PROBLEM REQUIREMENTS ▸
Give back exactly the stretch of data below from the line holding "DFT (r2SCAN) run on U₄Si₃" through the line holding "Computed values", both ends included, and leave the remaining lines out.

DATA FOR REVIEW ▸
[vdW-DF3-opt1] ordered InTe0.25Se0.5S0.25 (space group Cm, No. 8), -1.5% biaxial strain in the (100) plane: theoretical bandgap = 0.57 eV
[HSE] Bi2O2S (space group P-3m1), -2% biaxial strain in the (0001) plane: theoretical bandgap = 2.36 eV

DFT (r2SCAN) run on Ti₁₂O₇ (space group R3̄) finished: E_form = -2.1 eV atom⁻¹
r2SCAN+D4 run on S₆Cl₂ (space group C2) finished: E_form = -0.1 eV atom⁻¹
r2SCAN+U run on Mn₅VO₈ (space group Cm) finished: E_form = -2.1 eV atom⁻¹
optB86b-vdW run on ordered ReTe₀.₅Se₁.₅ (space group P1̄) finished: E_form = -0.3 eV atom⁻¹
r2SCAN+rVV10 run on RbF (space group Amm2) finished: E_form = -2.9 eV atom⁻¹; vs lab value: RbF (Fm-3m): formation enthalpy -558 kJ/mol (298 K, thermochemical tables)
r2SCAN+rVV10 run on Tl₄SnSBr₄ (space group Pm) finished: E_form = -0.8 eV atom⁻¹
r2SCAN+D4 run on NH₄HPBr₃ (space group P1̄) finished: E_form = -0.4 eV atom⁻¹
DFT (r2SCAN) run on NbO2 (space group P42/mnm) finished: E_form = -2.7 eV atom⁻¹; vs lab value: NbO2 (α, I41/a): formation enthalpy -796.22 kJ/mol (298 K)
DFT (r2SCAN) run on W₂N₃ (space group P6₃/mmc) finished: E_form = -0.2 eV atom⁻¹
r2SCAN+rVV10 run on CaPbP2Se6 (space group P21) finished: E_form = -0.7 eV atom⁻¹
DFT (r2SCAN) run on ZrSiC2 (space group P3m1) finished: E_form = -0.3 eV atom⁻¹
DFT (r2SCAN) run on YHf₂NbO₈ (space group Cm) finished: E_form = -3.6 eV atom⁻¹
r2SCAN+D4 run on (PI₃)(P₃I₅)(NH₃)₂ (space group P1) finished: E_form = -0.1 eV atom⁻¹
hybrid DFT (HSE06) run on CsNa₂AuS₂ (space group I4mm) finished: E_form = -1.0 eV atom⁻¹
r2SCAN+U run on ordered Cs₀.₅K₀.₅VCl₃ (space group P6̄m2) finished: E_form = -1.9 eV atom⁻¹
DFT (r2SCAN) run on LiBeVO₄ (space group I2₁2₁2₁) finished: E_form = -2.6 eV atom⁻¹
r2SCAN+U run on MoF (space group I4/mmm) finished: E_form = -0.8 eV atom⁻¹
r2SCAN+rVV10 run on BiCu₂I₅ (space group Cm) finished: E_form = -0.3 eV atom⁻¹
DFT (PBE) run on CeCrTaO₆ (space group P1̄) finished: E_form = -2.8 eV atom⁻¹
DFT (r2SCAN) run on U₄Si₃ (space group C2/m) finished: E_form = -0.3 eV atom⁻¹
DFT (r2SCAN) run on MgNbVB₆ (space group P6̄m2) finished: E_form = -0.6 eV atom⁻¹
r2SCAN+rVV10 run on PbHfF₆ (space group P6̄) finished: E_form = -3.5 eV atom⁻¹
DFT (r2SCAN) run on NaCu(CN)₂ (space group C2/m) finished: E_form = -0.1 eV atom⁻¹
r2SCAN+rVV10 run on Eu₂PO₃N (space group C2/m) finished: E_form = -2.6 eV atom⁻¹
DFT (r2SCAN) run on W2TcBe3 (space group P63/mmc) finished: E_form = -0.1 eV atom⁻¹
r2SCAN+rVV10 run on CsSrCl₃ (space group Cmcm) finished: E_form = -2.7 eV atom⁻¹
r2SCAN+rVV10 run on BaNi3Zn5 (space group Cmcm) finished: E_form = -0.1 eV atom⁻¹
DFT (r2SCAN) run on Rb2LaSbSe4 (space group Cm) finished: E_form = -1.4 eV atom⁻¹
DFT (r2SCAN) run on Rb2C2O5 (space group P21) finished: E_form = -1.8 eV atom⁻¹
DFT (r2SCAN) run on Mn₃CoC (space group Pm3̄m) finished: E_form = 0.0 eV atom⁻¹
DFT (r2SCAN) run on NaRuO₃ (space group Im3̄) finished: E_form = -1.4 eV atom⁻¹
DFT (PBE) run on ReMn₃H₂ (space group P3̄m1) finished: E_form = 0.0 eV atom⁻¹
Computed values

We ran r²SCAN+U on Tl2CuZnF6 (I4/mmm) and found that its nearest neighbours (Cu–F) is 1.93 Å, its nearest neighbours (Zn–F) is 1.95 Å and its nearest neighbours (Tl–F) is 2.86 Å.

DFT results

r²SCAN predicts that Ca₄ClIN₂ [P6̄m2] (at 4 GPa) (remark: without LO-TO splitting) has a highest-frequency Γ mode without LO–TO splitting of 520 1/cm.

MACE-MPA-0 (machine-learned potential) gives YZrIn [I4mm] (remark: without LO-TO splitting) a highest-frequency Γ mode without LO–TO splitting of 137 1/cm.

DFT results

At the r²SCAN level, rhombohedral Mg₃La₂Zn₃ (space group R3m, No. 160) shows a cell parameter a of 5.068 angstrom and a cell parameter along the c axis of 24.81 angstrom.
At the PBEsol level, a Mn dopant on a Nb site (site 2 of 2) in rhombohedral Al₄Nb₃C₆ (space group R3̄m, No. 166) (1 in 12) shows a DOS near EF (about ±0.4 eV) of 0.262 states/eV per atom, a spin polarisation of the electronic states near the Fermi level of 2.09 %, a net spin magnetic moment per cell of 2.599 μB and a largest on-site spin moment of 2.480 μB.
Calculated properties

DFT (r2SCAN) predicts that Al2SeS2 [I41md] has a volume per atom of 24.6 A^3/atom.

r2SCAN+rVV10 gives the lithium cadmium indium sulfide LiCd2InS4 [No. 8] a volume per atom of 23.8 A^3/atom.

PROBLEM SOLUTION ▸
DFT (r2SCAN) run on U₄Si₃ (space group C2/m) finished: E_form = -0.3 eV atom⁻¹
DFT (r2SCAN) run on MgNbVB₆ (space group P6̄m2) finished: E_form = -0.6 eV atom⁻¹
r2SCAN+rVV10 run on PbHfF₆ (space group P6̄) finished: E_form = -3.5 eV atom⁻¹
DFT (r2SCAN) run on NaCu(CN)₂ (space group C2/m) finished: E_form = -0.1 eV atom⁻¹
r2SCAN+rVV10 run on Eu₂PO₃N (space group C2/m) finished: E_form = -2.6 eV atom⁻¹
DFT (r2SCAN) run on W2TcBe3 (space group P63/mmc) finished: E_form = -0.1 eV atom⁻¹
r2SCAN+rVV10 run on CsSrCl₃ (space group Cmcm) finished: E_form = -2.7 eV atom⁻¹
r2SCAN+rVV10 run on BaNi3Zn5 (space group Cmcm) finished: E_form = -0.1 eV atom⁻¹
DFT (r2SCAN) run on Rb2LaSbSe4 (space group Cm) finished: E_form = -1.4 eV atom⁻¹
DFT (r2SCAN) run on Rb2C2O5 (space group P21) finished: E_form = -1.8 eV atom⁻¹
DFT (r2SCAN) run on Mn₃CoC (space group Pm3̄m) finished: E_form = 0.0 eV atom⁻¹
DFT (r2SCAN) run on NaRuO₃ (space group Im3̄) finished: E_form = -1.4 eV atom⁻¹
DFT (PBE) run on ReMn₃H₂ (space group P3̄m1) finished: E_form = 0.0 eV atom⁻¹
Computed values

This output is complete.